Nygard evasive, Crown says
Serban laid out multiple reasons why the jury should reject Nygard's evidence: she said Nygard was evasive; internally inconsistent; that he framed his testimony in absolutes and certainties; and that his memory was unreliable and selective.
She pointed to Nygard evading a question about whether one would provide incentives to a person one was trying to hire, as a complainant had testified that after briefly meeting Nygard on a plane, he had offered to give her a new job and triple her salary.
"I recall this was asked about eight different times in eight different ways and we still don't have a straight answer," Serban said.
One of the women had testified she had gone to a Rolling Stones concert in December 1989 with Nygard the same night she says he sexually assaulted her.

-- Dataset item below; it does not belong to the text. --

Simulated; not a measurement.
{"formula": "AcRhSiN", "space_group": "P4/nmm", "property": "electric field gradients and quadrupole couplings", "method": {"name": "r²SCAN", "program": "dft", "known_error": "In our tests on 74 crystals, 83 quadrupole couplings of various elements lay typically 10% from the measured ones, and within 25% four times in five, though small ones can be far off."}, "notes": ["The gradients are for atoms at rest. Vzz is the tensor's principal value of largest size. A coupling is the size of eQVzz/h, for the isotope's tabulated quadrupole moment Q (Stone, IAEA, INDC(NDS)-0833, 2021).", "We haven't compared a gradient at Ac with measurement, so the known error doesn't cover it.", "The values leave out spin–orbit coupling."], "caution": "Some of these results are doubtful; see the notes after them.", "values": {"sites": {"Ac": {"Vzz_1e21_V_per_m2": -21.9, "asymmetry": 0.0}, "Rh": {"Vzz_1e21_V_per_m2": 1.87, "asymmetry": 0.0}, "Si": {"Vzz_1e21_V_per_m2": -2.01, "asymmetry": 0.0}, "N": {"Vzz_1e21_V_per_m2": -0.7, "asymmetry": 0.0, "Vzz_axis": "along c (towards a neighbouring Si)", "isotope": "14N", "quadrupole_coupling_size_MHz": 0.348, "highest_NQR_line_MHz": 0.261}}}, "structure": {"origin_choice": 2, "cell": {"a": 4.064, "c": 8.417}, "sites": [["Ac", "2c", 0.25, 0.25, 0.3353], ["Rh", "2a", 0.75, 0.25, 0], ["Si", "2c", 0.25, 0.25, 0.8531], ["N", "2c", 0.25, 0.25, 0.6433]], "relaxed_in": "r²SCAN", "starting_structure": "a calculated one from the Alexandria database"}, "ground_state": {"method": "r²SCAN", "program": "dft", "energy_above_hull_meV_per_atom": 0, "magnetic_order": "none"}, "notes_on_the_results": {"notes": ["By Löwdin's projections, N's p orbital along the axis of Vzz holds 1.39 electrons, and the two across it 1.40 each on average. These counts move charge from anions to cations, so they compare only between sites with like neighbours, and to about 0.03 electron. In our tests an imbalance of under 0.2 electron followed the gradient poorly.", "At Ac, Rh and Si, a coarser mesh of k-points may change the gradient by up to a quarter, or by 0.04 × 10²¹ V/m² where it is small."]}, "run_times": {"this_property": ["r²SCAN single point with electric field gradients (8 atoms, 2,744 k-points): 25 s on 16 vCPUs (Intel Xeon).", "r²SCAN single point with electric field gradients (8 atoms, 1,280 k-points): 50 s on 4 vCPUs (Intel Xeon).", "r²SCAN single point (8 atoms, 576 k-points): 26 s on 4 vCPUs (Intel Xeon).", "Together these used 12 vCPU-minutes."]}}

But Nygard denied he was at that concert, something Serban suggested was inconsistent with his testimony that he would attend key events. (Nygard told court he wasn't a big Rolling Stones fan and therefore wouldn't have considered their concert a key event).
"That's ridiculous," Serban said. "Members of the jury, he was at that concert."
She also pointed out how Nygard had said he didn't remember ever having sex in his private bedroom suite yet admitted there were condoms in the room.
Serban went through the testimony of each woman, acknowledging that some did make the odd mistake about facts. But taken overall, each woman, she said, with the many details they provided, made their evidence as a whole "credible and reliable."
Complainants' testimony defies reason, court hears
Greenspan, in his closing submission, told the jury that they need to carefully consider the totality of the evidence presented by the Crown and reflect on the "fatal flaws and lack of testimonial trustworthiness" of the five complainants.
Greenspan said if the jurors consider the many aspects of the evidence "that defy reason and common sense," their "duty will be clear."
"You will recognize that Peter Nygard must be acquitted because the prosecution has utterly failed to establish guilt beyond a reasonable doubt."
Greenspan also did a brief overview of the testimony of all five of the women, posing the question to the jury whether the evidence the complainants presented was possible to have occurred.
Greenspan suggested that despite Nygard's inability to recollect the women, some of the details they testified to in court could have happened. For example he said some of their evidence about how they initially met Nygard on flights could be possible.
But other details court heard were either unlikely, impossible, absurd or pure nonsense, Greenspan said.
"What never occurred were the sexual assaults described by each of the complainants," he said.
'Contradictions and innuendo,' defence says of Crown's case
The Crown's case, Greenspan said, was based on "contradictions and innuendo" and that the Crown would often advance a position that "simply makes no common sense."
Revisionist histories of events had been advanced as if they presented a clear picture of events 18 to 35 years ago, Greenspan said.
Greenspan also suggested that some of the women had been motivated to testify against Nygard because they had joined a U.S. class action lawsuit against him.
"Gold digging runs deep," he said about the fourth complainant to testify, who has also joined the class action lawsuit.
Referring to the testimony of another of the women, who said they had been taken on a tour of the building by Nygard, Greenspan said she had described his office building to include "a non-existent grand sweeping staircase leading up several floors."
"A figment of her imagination," he said.
He said she got other details wrong, about hallways and showrooms that "simply don't exist."
"This imagined journey is not merely flawed recollection or result of the passage of time. It's Alice in Wonderland."
On Wednesday the judge will make his charge to the jury after which they will begin their deliberations.